Bar in Alabama erupts in celebration after Roy Moore loses

But Mr Moore appeared to face a tough challenge. Mr Merrill, a Republican who said he voted for Moore, said he has no intention of delaying the canvassing board meeting.

On the night of his defeat, Mr Moore claimed his side could not accept the result which saw the Democrat beat him by more than 20,000 votes. By contrast, Mr Merrill said he believed the “people of Alabama had spoken”.

Appearing on CNN on Thursday morning, Mr Merrill repeated his point. “Will this affect anything?” Mr Merrill said, referring to the former judge’s challenge. “The short answer to that is no.”

Mr Moore, who describes himself as an evangelical Christian, had previously made international headlines when he had a 5,000lb granite statue containing the Ten Commandments placed in his court complex. He was ousted from his position as the state’s top judge after he told after members of the judiciary to ignore a US Supreme Court ruling on same-sex marriage.

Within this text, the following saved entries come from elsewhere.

With HSE06, we obtain for H migration by the interstitial mechanism in diamond cubic Si (space group Fd-3m) (path: the lowest for long-range travel, charge -1) a migration barrier of 0.45 eV. Calculations on diffusion of the Co self-interstitial along the Σ5 (310)[001] symmetric tilt grain boundary in fluorite CoSi2 with r²SCAN (remark: not checked against measurements) yield a migration energy along [001] of 2.14 eV, a migration energy along [1-30] of 2.14 eV, a lowest-direction migration energy relative to bulk of -0.56 eV and a migration barrier in the easiest direction minus the bulk's, plus the segregation energy of -0.75 eV. With r²SCAN, we obtain for diffusion of the interstitial H in bulk MnP-type NiSi (remark: not checked against measurements) a migration energy of 0.27 eV. Calculations on Ir on Si's site paired with one Si vacancy in IrSi (space group Pnma) with r²SCAN (remark: this method missed its lab check on diffusion in compounds; the perfect crystal would probably distort at 0 K; the crystal distorts easily, so it may depend on the cell) yield a migration energy Em (∥ b) of 0.77 eV. Calculations on Si vacancy in Ni2Si (space group Pnma) with PBEsol (remark: the same calculation in r2SCAN missed its lab check on diffusion in compounds) yield a migration energy Em (∥ b) of 1.98 eV and an E_f + Em for diffusion along [010], stoichiometric crystal at 300 °C of 3.12 eV. With RPBE on r²SCAN geometries, we obtain for vacancy-mediated cobalt diffusion in ZrN (space group Fm-3m) (occupying the N lattice site, associated with a missing N atom) (remark: not checked against measurements; activation energies built on it missed their lab check) a migration energy for three-dimensional diffusion of 2.68 eV and an E_saddle,max (solute hops) − E_min (solute–vacancy pair) of 2.23 eV. With r²SCAN, we obtain for vacancy-mediated ruthenium diffusion in TiN (space group Fm-3m) (occupying the N lattice site, associated with a missing N atom) (remark: not checked against measurements; activation energies built on it missed their lab check) a migration energy for three-dimensional diffusion of 2.84 eV and an E_saddle,max (solute hops) − E_min (solute–vacancy pair) of 0.51 eV. Calculations on diffusion of interstitial silicon in monoclinic HfO2 (path: the lowest for long-range travel within one plane, charge +4) with r²SCAN (remark: not checked against measurements) yield a migration barrier of 2.36 eV, a volume of migration, defined as +∂Em/∂p of -5.1 Å^3, a rate of change of the diffusion barrier with equibiaxial tensile strain in the (001) plane of -86 meV/% and a change in migration barrier per unit tensile strain, uniaxial stress along [100] of 142 meV/%. With RPBE, we obtain for the Al vacancy on Al-terminated D023 Al3Zr(101) (most stable termination, unreconstructed) (remark: the same calculation in r2SCAN missed its lab check on pure metals' adatoms; a lower path may exist) a migration barrier across [010] of 2.39 eV and an Ea of diffusion ⊥ [010], formation energy included, stoichiometric crystal at 300 °C of 2.73 eV. Calculations on V_Ti–V_Si complex in Ti5Si3 (space group P63/mcm) with RPBE (remark: the same calculation in r2SCAN missed its lab check on diffusion in compounds; uses lower magnetic states in which it wasn't relaxed) yield a migration barrier in the basal plane of 1.77 eV, a sum of defect formation energy and basal-plane migration barrier, stoichiometric crystal at 300 °C of 5.79 eV, a migration barrier along c of 1.03 eV and a defect formation energy plus migration barrier along the c axis, stoichiometric crystal at 300 °C of 5.05 eV. Calculations on diffusion of interstitial molybdenum in TiSi2 (space group Fddd) (cell setting with a < b < c) with PBEsol on r²SCAN geometries (remark: not checked against measurements) yield a migration energy for three-dimensional diffusion of 1.24 eV, a transition-state solution energy of Mo, highest saddle, vs. elemental bulk Mo of 4.16 eV, a relative energy of the true interstitial configuration, referenced to the most stable configuration with the atom on a host site of 0.20 eV and a direct interstitial hopping barrier (no intermediate substitutional configuration) of 1.04 eV. Calculations on vacancy-mediated zinc diffusion in NiAl (space group Pm-3m) (occupying the Al lattice site, associated with a missing Al atom) with optB86b-vdW on r²SCAN geometries (remark: not checked against measurements; an upper bound; activation energies built on it missed their lab check) yield a migration energy for three-dimensional diffusion of 1.87 eV and an E_saddle,max (solute hops) − E_min (solute–vacancy pair) of 1.71 eV. With RPBE, we obtain for the Ru adatom on hcp Ru(10-12) (most stable termination, unreconstructed) (remark: the same calculation in r2SCAN missed its lab check; uses lower magnetic states in which it wasn't relaxed) a migration energy along [010] of 0.94 eV, an activation energy Q for diffusion in the [010] direction, including formation and migration of 1.26 eV, a migration barrier across [010] of 1.65 eV and a total diffusion barrier perpendicular to [010] (formation energy plus migration barrier) of 1.97 eV. Calculations on vacancy-mediated tungsten diffusion in Ta2AlC (space group P63/mmc) (occupying the Al lattice site, associated with a missing Al atom) with optB86b-vdW on r²SCAN geometries (remark: not checked against measurements; activation energies built on it missed their lab check) yield an activation energy for migration within the (001) plane of 1.39 eV and an E_saddle,max (solute hops) − E_min (solute–vacancy pair) of 1.39 eV. With PBEsol, we obtain for diffusion of interstitial argon in hexagonal La2O3 (space group P-3m1) (path: the lowest for long-range travel within one plane, charge 0) (remark: not checked against measurements) a migration barrier of 1.01 eV. With RPBE on r²SCAN geometries, we obtain for vacancy-mediated sodium diffusion in Cu (space group Fm-3m) (occupying the Cu lattice site, associated with a missing Cu atom) (remark: not checked against measurements) a migration energy for three-dimensional diffusion of 0.67 eV, an E_saddle,max (solute hops) − E_min (solute–vacancy pair) of 0.08 eV and a solute–vacancy binding energy (positive = attractive) of 0.32 eV. With r²SCAN, we obtain for V_Ta in TaSi2 (space group P6222) (remark: this method missed its lab check on diffusion in compounds; a lower path may exist) a migration barrier in the basal plane of 5.51 eV, a sum of defect formation energy and basal-plane migration barrier, stoichiometric crystal at 300 °C of 7.51 eV, a migration barrier along c of 5.51 eV and a defect formation energy plus migration barrier along the c axis, stoichiometric crystal at 300 °C of 7.51 eV. Calculations on a self-adsorbed W atom on the (321) plane of body-centred cubic W (surface reconstruction not considered) with PBEsol (remark: the same calculation in r2SCAN missed its lab check) yield a migration energy along [-111] of 0.94 eV and an activation energy Q for diffusion in the [-111] direction, including formation and migration of 1.74 eV. With PBEsol, we obtain for substitutional Al on the Cu sublattice paired with a single Cu vacancy in Cu3Al (space group Pmmn) (with lattice parameters ordered a < b) (remark: the same calculation in r2SCAN missed its lab check on diffusion in compounds; a lower path may exist) a migration barrier along c of 0.95 eV, a defect formation energy plus migration barrier along the c axis, stoichiometric crystal at 300 °C of 2.31 eV and a migration energy along c, referenced to the lowest-energy metastable state on the migration path of 0.87 eV.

DFT results

We ran optB88-vdW//rev-vdW-DF2 on the Ru(CH2CHCHCH2)(CO)/Ru(0001) adsorption system (remark: the same calculation in rev-vdW-DF2 missed its lab check) and found that its reaction energy to form it from solid ruthenium and gaseous CH4, H2O and H2 is 4.32 eV.
We ran r²SCAN+rVV10//rev-vdW-DF2 on the CCCH(O)O/Mo(321) adsorption system (remark: the same calculation in rev-vdW-DF2 missed its lab check) and found that its formation energy taking CH4(g), H2O(g) and H2(g) as reference states is 1.82 eV.
When F interstitial in amorphous InGaZnO4 (site where it relaxes to a fluoride ion in charge state -1, F coordinated to two In atoms at 2.21 and 2.32 Å, E_F at the CBM, relative to ½F2) is calculated with HISS (remark: a learned potential made the glass; not checked against measurements; one site in one model), the E_form, charge state -1 is -3.57 eV.
When O vacancy in amorphous In–Ga–Zn–O with a cation ratio In:Ga:Zn of 1:1:2 (mean of 3 O sites, each with 1 In + 2 Zn nearest neighbours, E_F = CBM, against ½O2) is calculated with hybrid DFT (HSE06) (remark: a learned potential made the glass; not checked against measurements; some of its traps are shallow in r2SCAN, and may ionise in a larger cell), the E_form, charge state 0 is 3.14 eV.
We ran optB88-vdW//rev-vdW-DF2 on CH2C(C)CH2 adsorbed on Si-terminated tetragonal MoSi2(112) (remark: the same calculation in rev-vdW-DF2 missed its lab check) and found that its E_f (vs. CH4(g), H2(g)) is 3.75 eV.
When Ir(cyclo[C(CHCH3)CHCHCHCH])(chd) adsorbed on Ir(211) (chd: 1,3-cyclohexadiene) is calculated with rev-vdW-DF2 (remark: this method missed its lab check), the E_form (ref. Ir(s), CH4(g), H2(g)) is 8.82 eV.
When F interstitial in an amorphous Ga-Zn mixed oxide (Ga:Zn = 1:5 by moles of metal) (site where it relaxes to a fluoride ion in charge state -1, F coordinated to two Zn atoms at 1.95 and 2.08 Å, E_F at the CBM, relative to ½F2) is calculated with HISS (remark: a learned potential made the glass; not checked against measurements; one site in one model), the E_form, charge state -1 is -4.40 eV.
When SiHF2 adsorbed on Si-terminated Mo3Si(110) is calculated with optB88-vdW//rev-vdW-DF2 (remark: the same calculation in rev-vdW-DF2 missed its lab check), the formation energy taking HF(g), SiH4(g) and H2(g) as reference states is -3.52 eV.
We ran DFT (r2SCAN) on V_O near the a-SiO2/a-InGaZnO4 interface (with the Fermi level at the a-InGaZnO4 VBM and O2 molecules as reference state, 5.6 Å into a-SiO2 from interface 1, 2 silicon neighbors) (remark: one site in one model; not checked against measurements) and found that its E_form(q = 0) is 5.70 eV.
When the CH3C(C)(CH3)NH2/Rh(111) adsorption system is calculated with optB88-vdW//rev-vdW-DF2 (remark: the same calculation in rev-vdW-DF2 missed its lab check), the formation energy taking CH4(g), NH3(g) and H2(g) as reference states is 2.19 eV.
When CH2CHC* on Si-terminated NiSi2(111) is calculated with RPBE//rev-vdW-DF2 (remark: the same calculation in rev-vdW-DF2 missed its lab check), the E_f (vs. CH4(g), H2(g)) is 4.53 eV.
We ran rev-vdW-DF2 on surface-bound CH on PtSi (011) in the b < a < c axis setting, Si-terminated (remark: this method missed its lab check; the surface itself rearranges) and found that its E_f (vs. CH4(g), H2(g)) is 2.04 eV.
We ran optB88-vdW//rev-vdW-DF2 on the SiH2F adsorbate on a Si/Ti-terminated (131) slab of C54-type TiSi2 (bulk axes a < b < c) (remark: the same calculation in rev-vdW-DF2 missed its lab check) and found that its formation energy taking HF(g), SiH4(g) and H2(g) as reference states is -2.62 eV.
We ran HSE06 (relaxed in HSE06) on the O-site F dopant in amorphous InGaZnO (In/Ga/Zn = 2/2/1) (O site originally coordinated by two Ga (1.87, 1.90 Å) and one In (2.33 Å), Fermi level at the CBM, referenced to ½F2 and ½O2) (remark: a learned potential made the glass; not checked against measurements; one site in one model) and found that its E_form, charge state +1 is -0.81 eV and its E_form, charge state -1 is 1.20 eV.
When CH2CC on the Sc/Si-terminated ScSi(010) surface (c < a < b setting) is calculated with r²SCAN+rVV10//rev-vdW-DF2 (remark: the same calculation in rev-vdW-DF2 missed its lab check), the E_f (vs. CH4(g), H2(g)) is 4.09 eV.
We ran rev-vdW-DF2 on Al(CH3CH(CH2)CH3)(dmap) adsorbed on Al/Ni-terminated NiAl(110) (dmap: 1-dimethylamino-2-propoxide) (remark: this method missed its lab check) and found that its formation energy relative to Al(s), CH4(g), H2O(g), NH3(g) and H2(g) is 3.61 eV.
We ran hybrid DFT (HSE06) on a vacant O site near the interface of the Hf0.5Zr0.5O2/SiO2 stack on the (001) face of Si (2.3 Å into the amorphous SiO2 from interface 3, the second interface of SiO2 with Hf0.5Zr0.5O2, at a site bonded to 2 Si, Fermi level at the VBM of Si, against O2 molecules) (remark: one site in one model; not converged with the cell's size; not checked against measurements) and found that its E_form(q = +1) is 6.66 eV.
We ran RPBE//rev-vdW-DF2 on Mo(NH)I3 on β-Mo2N(001) with both Mo and N atoms in the terminating layer (remark: the same calculation in rev-vdW-DF2 missed its lab check; the program warned about an electronic state; some starts fell apart, so it may be short-lived) and found that its reaction energy to form it from solid molybdenum and gaseous HI, NH3 and H2 is -3.94 eV.
We ran optB88-vdW//rev-vdW-DF2 on the BCl/Cu(111) adsorption system (remark: the same calculation in rev-vdW-DF2 missed its lab check) and found that its formation energy taking BH3(g), HCl(g) and H2(g) as reference states is -1.21 eV.
When V_O near the a-HfO2/a-In3GaZn2O8 interface (with the Fermi level at the a-In3GaZn2O8 VBM and O2 molecules as reference state, 4.4 Å into a-HfO2 from interface 1, 3 hafnium neighbors) is calculated with HISS (remark: one site in one model; the defect moves or rebonds away from this site; not converged with the cell's size; a lower structure may be missing; not checked against measurements), the E_form(q = +2) is -2.80 eV.
We ran hybrid DFT (HSE06) on N on O's site in amorphous In2O3 (at an O site originally bonded to In at 2.15 Å, In at 2.17 Å, In at 2.20 Å, In at 2.33 Å, Fermi level at the conduction band minimum, against ½N2 and ½O2) (remark: a learned potential made the glass; not checked against measurements, and a related check on crystals missed; one site in one model) and found that its E_form, charge state +1 is 5.21 eV and its E_form, charge state -1 is 4.10 eV.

Having won the Republican primary in September with the support of such “insurgent” figures as Steve Bannon, Sarah Palin and Nigel Farage, the 70-year-old appeared set to take the senate seat made vacant by Attorney General Jeff Sessions when he joined Mr Trump’s cabinet.

However, his numbers started to tumble after several women came forward to accuse him of sexually abusing and assaulting them when they were teenagers and he was in thirties working as a local prosecutor. One of the women said she was just 14 at the time.

Turnout for the showdown was around 40 per cent: high for a special election. It was marked by a very high number of African American women and men turning out to vote for Mr Jones, who famously convicted two former Ku Klux Klan gang members who bombed a black church in 1963.

Mr Moore’s complaint also alleged “anomalous” higher voter turnout in Jefferson County, where census data shows 43 per cent of the population is black. He called the county’s 47 per cent voter turnout as “highly unusual” and questioned the integrity of its election results.

Mr Jones has said that he is looking forward to working for the people of his state. His spokesman, Sam Coleman, told ABC News: “This desperate attempt by Roy Moore to subvert the will of the people will not succeed.”

He added: “The election is over, it’s time to move on.”